The Sun Herald reports that shooting, which began in mid-June, is set to run about five weeks.
Scott Harbinson is with the International Alliance of Theatrical Stage Employees, Moving Picture Technicians, Artists and Allied Crafts.
He told the Sun Herald that producer that Billy Badalato and film financier Paul Bongé announced to crew members they were flying in replacements from Los Angeles this week.
Elaine Stevens, a Coast publicist working with the movie, said in a statement from Badalato that he has to confer with other executives before commenting.
“Even though we are shooting today, it’s Saturday and I am unable to get a hold of every one of my executive team. It’s the company policy to have all of the executive team review and approve, as a group, all press release and comments so I will continue to try to reach them and promise to get back to you as soon as they have a response to your question,” the statement said.
Harbinson called the move “bizarre” and said he’s been told the producer wants the crew members to choose their replacements “then spend a week training them to take their job.”
Harbinson said several crew members have designated IATSE as their bargaining agent.
“The company has told employees they don’t have the money to afford a union contract that would provide them health insurance, yet have limitless wealth to hire lawyers, fly in crew from L.A. and have them trained,” Harbinson said.
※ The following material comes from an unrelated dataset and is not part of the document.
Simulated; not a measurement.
{"series": "Films of Li2PdAl (space group F-43m) with diffuse faces", "what_changes": "the face and the current's direction", "about": "These values are gathered from the members' own records, and the series may have further members that aren't given here. A pair of members is compared in the methods that have both. The methods disagree on it if two put it in opposite orders, each by more than any stated margin, and it's otherwise too close to tell if one is within that margin. Signs are counted likewise. A percentage is null where the mean size is within the margin. Agreement between methods doesn't show that they're right.", "quantities": [{"quantity": "the resistivity at 10 nm and 295 K, in µΩ cm", "methods_and_checks": ["Plane-wave PAW DFT, on perfect crystals, each at its functional's own 0 K lattice. Each film or square line is a flawless single crystal at 295 K, with the bulk's bands, and with walls that are assumed to scatter every electron diffusely. Grain boundaries, liners, surface states and confinement are left out, so the narrowest widths only show that model's limit. It's solved in the relaxation-time approximation, in which each state takes the transport time of the nearest patch of the Fermi surface in the bulk's full Boltzmann solution for scattering by phonons. A mean is over 192 evenly spread orientations, as for long grains in series. This model passed its lab check on elemental metals' films. With diffuse faces the main method differed from 16 measured rises in resistivity of thin single-crystal films, of 6 elemental metals and nearly all from one laboratory, by 39% on average (12 too low), where our limit for passing is 50%, and gave about half of the one magnet's. It differed from 12 less certain values by a factor of 1.5 on average. An earlier study of this model missed a stricter limit on more films. Lines are unchecked. No compound has a firm check. The indices count a conventional cell whose a, b and c are 6.07, 6.07 and 6.07 Å."], "members": [{"member": "(001), with the current along [110]", "r²SCAN": 12.2, "PBEsol": 11.9, "RPBE": 12.9, "r²SCAN with spin–orbit coupling": 12.3}, {"member": "(001), with the current at right angles to [110]", "r²SCAN": 12.2, "PBEsol": 11.9, "RPBE": 12.9, "r²SCAN with spin–orbit coupling": 12.3}, {"member": "(110), with the current along [1-10]", "r²SCAN": 10.4, "PBEsol": 10.1, "RPBE": 10.9, "r²SCAN with spin–orbit coupling": 10.5}, {"member": "(110), with the current at right angles to [1-10]", "r²SCAN": 11.5, "PBEsol": 11.2, "RPBE": 12.1, "r²SCAN with spin–orbit coupling": 11.6}, {"member": "(111), with the current along [10-1]", "r²SCAN": 11.4, "PBEsol": 11.0, "RPBE": 12.0, "r²SCAN with spin–orbit coupling": 11.5}, {"member": "(111), with the current at right angles to [10-1]", "r²SCAN": 11.4, "PBEsol": 11.0, "RPBE": 12.0, "r²SCAN with spin–orbit coupling": 11.5}], "agreement": {"margin": 0.1, "all methods": {"on_each_member's_sign": {"agree": 6, "disagree": 0}, "on_each_pair's_order": {"agree": 11, "disagree": 0, "too_close_to_tell": 4}}, "PBEsol against r²SCAN": {"on_each_member's_sign": {"agree": 6, "disagree": 0}, "on_each_pair's_order": {"agree": 11, "disagree": 0, "too_close_to_tell": 4}, "mean_difference": -0.333, "mean_absolute_difference_as_percent_of_the_mean_size": 2.9, "mean_absolute_difference_in_changes_between_members_as_percent_of_their_mean_size": 7.0}, "RPBE against r²SCAN": {"on_each_member's_sign": {"agree": 6, "disagree": 0}, "on_each_pair's_order": {"agree": 11, "disagree": 0, "too_close_to_tell": 4}, "mean_difference": 0.617, "mean_absolute_difference_as_percent_of_the_mean_size": 5.4, "mean_absolute_difference_in_changes_between_members_as_percent_of_their_mean_size": 11.3}, "r²SCAN with spin–orbit coupling against r²SCAN": {"on_each_member's_sign": {"agree": 6, "disagree": 0}, "on_each_pair's_order": {"agree": 11, "disagree": 0, "too_close_to_tell": 4}, "mean_difference": 0.1, "mean_absolute_difference_as_percent_of_the_mean_size": 0.9, "mean_absolute_difference_in_changes_between_members_as_percent_of_their_mean_size": 0.0}}}]}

Harbinson said when producers heard crew members wanted to unionize, they asked Harbinson for a copy of his low-budget-film agreement for evaluation.
He didn’t hear back from the producers, but later learned from his clients they were being replaced.
“Artists Die Best in Black” has already faced a legal issue involving actress Juliet Landau, the daughter of Oscar-winning actor Martin Landau, who lost the female lead role to Hani Furstenberg.
Landau is suing to stop production until she can recover what would have been her acting salary, 5 percent of the film’s $1.9 million in funding, the use of her image in promoting and raising money for the film, punitive damages and fees for script and talent consultation.
She indicates in the suit, filed May 2, she believed for more than a year she would play the lead and was also asked to be co-producer.
Biloxi native Eric Roberts, brother of Julia Roberts, is out because his schedule didn’t mesh with the shooting dates. Actor Malcolm McDowell, known for his role in Stanley Kubrick’s “A Clockwork Orange,” took his place.
Luke Goss of “Hellboy II” was filming scenes in Harrison and Jackson counties last week.